Requirement
Reproduce the records word for word, from the first line to the line containing "Te 3.305 -1.659 -8.281".

Input for this task

Relaxed structures: KGeTe3

In KGeTe3, one K atom in 6 was replaced by Rb, Sr or Ba. All runs used one cell of 30 atoms, in which the atoms and the lattice relaxed.

KGeTe3 (P-1), relaxed in r2SCAN:
{"group": "P-1", "cell": {"a": 7.36, "b": 7.799, "c": 8.027, "alpha": 105.92, "beta": 114.08, "gamma": 103.64}, "sites": [["Ge", "2i", 0.1414, 0.437, 0.8792], ["K", "2i", 0.2241, 0.2079, 0.3234], ["Te", "2i", 0.2207, 0.6157, 0.6687], ["Te", "2i", 0.2741, 0.7096, 0.2317], ["Te", "2i", 0.2867, 0.1724, 0.8819]]}

KGeTe3 (P-1), relaxed in PBEsol:
{"group": "P-1", "cell": {"a": 7.202, "b": 7.563, "c": 7.925, "alpha": 106.22, "beta": 114.59, "gamma": 103.39}, "sites": [["Ge", "2i", 0.1455, 0.4392, 0.879], ["K", "2i", 0.2227, 0.2148, 0.3151], ["Te", "2i", 0.229, 0.6274, 0.6712], ["Te", "2i", 0.2826, 0.7198, 0.24], ["Te", "2i", 0.2926, 0.1618, 0.8751]]}

Rb substituting for K in KGeTe3 (P-1), 1 in 6, relaxed in r2SCAN:
30
Lattice="5.5178 7.625 0.0715 5.1086 -4.5362 -6.7387 -11.457 3.0181 -6.6737" pbc="T T T"
Te -3.068 4.333 -12.58
Rb -0.615 6.711 -11.192
Te -2.331 0.38 -11.086
Te -8.141 1.18 -8.935
K 3.139 2.604 -8.946
Te -0.575 1.106 -8.838
K -4.293 2.44 -8.819
Te 3.305 -1.659 -8.281
Te -5.897 5.928 -8.169
Te 1.499 6.038 -8.138
Ge 5.73 -0.868 -7.563
Te -1.883 4.776 -7.499
Ge -3.473 6.758 -7.48
Ge -1.602 -0.855 -7.428
Te 5.43 4.723 -7.273
Te 1.105 1.399 -6.069
Ge 2.633 -0.647 -5.957
Te -6.252 1.39 -5.8
Ge -6.573 6.892 -5.809
Ge 0.803 7.009 -5.784
Te 5.06 0.085 -5.188
Te -2.295 0.164 -5.11
Te -4.147 7.703 -5.11
K -3.839 3.708 -4.553
K 3.383 3.542 -4.387
Te -0.123 4.975 -4.427
Te 7.121 5.042 -4.447
Te 1.541 5.72 -2.163
K 5.248 6.982 -2.057
Te 2.171 1.674 -0.954

Rb substituting for K in KGeTe3 (P-1), 1 in 6, relaxed in PBEsol:
30
Lattice="5.4297 7.4197 -0.0296 5.029 -4.3276 -6.5764 -11.1707 2.9488 -6.4779" pbc="T T T"
Rb -5.95 -0.744 -11.007
Te -2.277 0.383 -10.883
Te -0.539 1.234 -8.662
K 3.089 2.457 -8.656
Te -7.837 1.267 -8.636
K -4.147 2.361 -8.572
Te 3.275 -1.551 -8.13
Te -5.718 5.771 -8.071
Te 1.512 5.84 -8.091
Ge 5.693 -0.72 -7.391
Te -1.716 4.616 -7.382
Ge -1.513 -0.771 -7.285
Te 5.477 4.62 -7.309
Ge -3.304 6.621 -7.335
Ge 2.593 -0.566 -5.787
Te 8.193 1.432 -5.808
Te 1.02 1.461 -5.82
Te -6.184 1.421 -5.661
Ge -6.398 6.717 -5.708
Ge 0.804 6.817 -5.744
Te -2.216 0.222 -4.95
Te 5.009 0.244 -5.025
Te -3.983 7.549 -4.961
K 3.405 3.633 -4.461
K -3.739 3.654 -4.481
Te -0.127 4.79 -4.385
Te 7.043 4.874 -4.412
Te 1.59 5.644 -2.165
K 5.2 6.789 -2.079
Te 2.236 1.598 -0.923

Sr substituting for K in KGeTe3 (P-1), 1 in 6, relaxed in r2SCAN:
30
Lattice="5.5154 7.4599 0.0772 5.1115 -4.446 -6.8185 -11.4309 2.9289 -6.7117" pbc="T T T"
Te -2.851 4.561 -12.368
Sr -6.047 -0.792 -11.329
Te -2.369 0.417 -11.243
K -4.166 2.724 -9.1
Te -7.8 1.024 -8.963
Te -0.746 1.202 -8.981
K 3.021 2.236 -8.874
Te 3.296 -1.645 -8.394
Te 1.442 5.739 -8.397
Te -5.824 6.03 -8.201
Ge -1.639 -0.895 -7.679
Ge 5.723 -0.894 -7.65
Te 5.421 4.561 -7.735
Te -9.358 4.39 -7.301
Ge -3.426 6.703 -7.28
Te -1.974 4.566 -7.176
Te -6.183 1.392 -6.282
Ge 2.598 -0.702 -6
Ge 0.781 6.742 -6.038
Te 1.089 1.347 -5.916
Ge -6.501 6.925 -5.77
Te -2.334 -0.04 -5.253
Te 5.058 -0.019 -5.225
Te -4.121 7.733 -4.903
K 3.629 3.546 -4.66
Te -0.293 4.826 -4.59
Te 7.361 4.771 -4.395
K -4.046 3.356 -4.332
Te 1.568 5.452 -2.335
K 5.2 6.812 -2.135

Sr substituting for K in KGeTe3 (P-1), 1 in 6, relaxed in PBEsol:
30
Lattice="5.3957 7.1864 0.0143 5.0817 -4.2864 -6.7404 -11.1513 2.8525 -6.4938" pbc="T T T"
Te -2.785 4.428 -12.272
Sr -5.842 -0.729 -11.113
Te -2.281 0.327 -11.007
Te -7.619 1.09 -8.826
Te -0.567 1.26 -8.829
K 3.099 2.205 -8.769
K -4.054 2.423 -8.738
Te 3.332 -1.631 -8.368
Te 1.483 5.565 -8.272
Te -5.646 5.673 -8.075
Ge -1.495 -0.766 -7.454
Ge 5.714 -0.808 -7.529
Te 5.469 4.398 -7.508
Te -1.749 4.366 -7.157
Ge -3.258 6.478 -7.168
Te -9.024 4.243 -7.105
Ge 2.553 -0.712 -5.998
Te -6.152 1.391 -5.965
Te 1.061 1.374 -5.867
Ge 0.789 6.528 -5.893
Ge -6.404 6.61 -5.703
Te 4.99 -0.026 -5.092
Te -2.214 0.117 -5.054
Te -4.048 7.475 -4.805
K 3.519 3.457 -4.559
Te 7.153 4.494 -4.459
K -3.879 3.427 -4.361
Te -0.187 4.559 -4.449
Te 1.594 5.425 -2.254
K 5.191 6.499 -2.144

Ba substituting for K in KGeTe3 (P-1), 1 in 6, relaxed in r2SCAN:
30
Lattice="5.5448 7.506 0.099 5.1354 -4.4902 -6.8541 -11.4353 2.8878 -6.664" pbc="T T T"
Te -2.886 4.368 -12.498
Ba -6.076 -0.925 -11.304
Te -2.302 0.326 -11.177
K -4.138 2.618 -9.037
Te -7.883 1.054 -8.919
Te -0.644 1.121 -8.922
K 3.125 2.273 -8.889
Te 3.31 -1.695 -8.411
Te 1.544 5.771 -8.287
Te -5.792 5.939 -8.175
Ge 5.728 -0.911 -7.676
Ge -1.581 -0.933 -7.578
Te 5.479 4.544 -7.556
Te -9.336 4.415 -7.381
Te -1.879 4.596 -7.29
Ge -3.399 6.676 -7.288
Te -6.194 1.379 -6.179
Ge 2.61 -0.729 -6.034
Te 1.093 1.329 -6.006
Ge 0.821 6.799 -5.958
Ge -6.494 6.824 -5.749
Te 5.062 -0.018 -5.255
Te -2.327 -0.01 -5.195
Te -4.115 7.634 -4.878
K 3.536 3.524 -4.57
Te -0.221 4.841 -4.547
K -3.96 3.458 -4.404
Te 7.367 4.815 -4.375
Te 1.533 5.531 -2.285
K 5.256 6.828 -2.129

Ba substituting for K in KGeTe3 (P-1), 1 in 6, relaxed in PBEsol:
30
Lattice="5.4227 7.2234 0.0607 5.088 -4.3355 -6.7998 -11.1404 2.7786 -6.463" pbc="T T T"
Ba -5.916 -0.902 -11.092
Te -2.253 0.206 -10.995
Te -7.669 1.097 -8.77
Te -0.517 1.168 -8.836
K 3.16 2.191 -8.789
K -4.029 2.294 -8.687
Te 3.341 -1.682 -8.349
Te 1.561 5.545 -8.184
Te -5.623 5.578 -8.07
Ge 5.727 -0.84 -7.54
Ge -1.451 -0.831 -7.419
Te 5.521 4.352 -7.42
Te -1.69 4.356 -7.267
Ge -3.245 6.412 -7.187
Te -8.978 4.212 -7.111
Ge 2.581 -0.718 -5.994
Te 8.314 1.434 -5.982
Te -6.15 1.346 -5.892
Te 1.072 1.359 -5.914
Ge 0.818 6.521 -5.824
Ge -6.386 6.489 -5.691
Te 5.01 0.007 -5.122
Te -2.211 0.09 -5.044
Te -4.023 7.352 -4.794
K 3.491 3.456 -4.536
K -3.806 3.438 -4.384
Te -0.131 4.54 -4.388
Te 7.178 4.534 -4.407
Te 1.606 5.444 -2.209
K 5.253 6.55 -2.139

Response area
Relaxed structures: KGeTe3

In KGeTe3, one K atom in 6 was replaced by Rb, Sr or Ba. All runs used one cell of 30 atoms, in which the atoms and the lattice relaxed.

KGeTe3 (P-1), relaxed in r2SCAN:
{"group": "P-1", "cell": {"a": 7.36, "b": 7.799, "c": 8.027, "alpha": 105.92, "beta": 114.08, "gamma": 103.64}, "sites": [["Ge", "2i", 0.1414, 0.437, 0.8792], ["K", "2i", 0.2241, 0.2079, 0.3234], ["Te", "2i", 0.2207, 0.6157, 0.6687], ["Te", "2i", 0.2741, 0.7096, 0.2317], ["Te", "2i", 0.2867, 0.1724, 0.8819]]}

KGeTe3 (P-1), relaxed in PBEsol:
{"group": "P-1", "cell": {"a": 7.202, "b": 7.563, "c": 7.925, "alpha": 106.22, "beta": 114.59, "gamma": 103.39}, "sites": [["Ge", "2i", 0.1455, 0.4392, 0.879], ["K", "2i", 0.2227, 0.2148, 0.3151], ["Te", "2i", 0.229, 0.6274, 0.6712], ["Te", "2i", 0.2826, 0.7198, 0.24], ["Te", "2i", 0.2926, 0.1618, 0.8751]]}

Rb substituting for K in KGeTe3 (P-1), 1 in 6, relaxed in r2SCAN:
30
Lattice="5.5178 7.625 0.0715 5.1086 -4.5362 -6.7387 -11.457 3.0181 -6.6737" pbc="T T T"
Te -3.068 4.333 -12.58
Rb -0.615 6.711 -11.192
Te -2.331 0.38 -11.086
Te -8.141 1.18 -8.935
K 3.139 2.604 -8.946
Te -0.575 1.106 -8.838
K -4.293 2.44 -8.819
Te 3.305 -1.659 -8.281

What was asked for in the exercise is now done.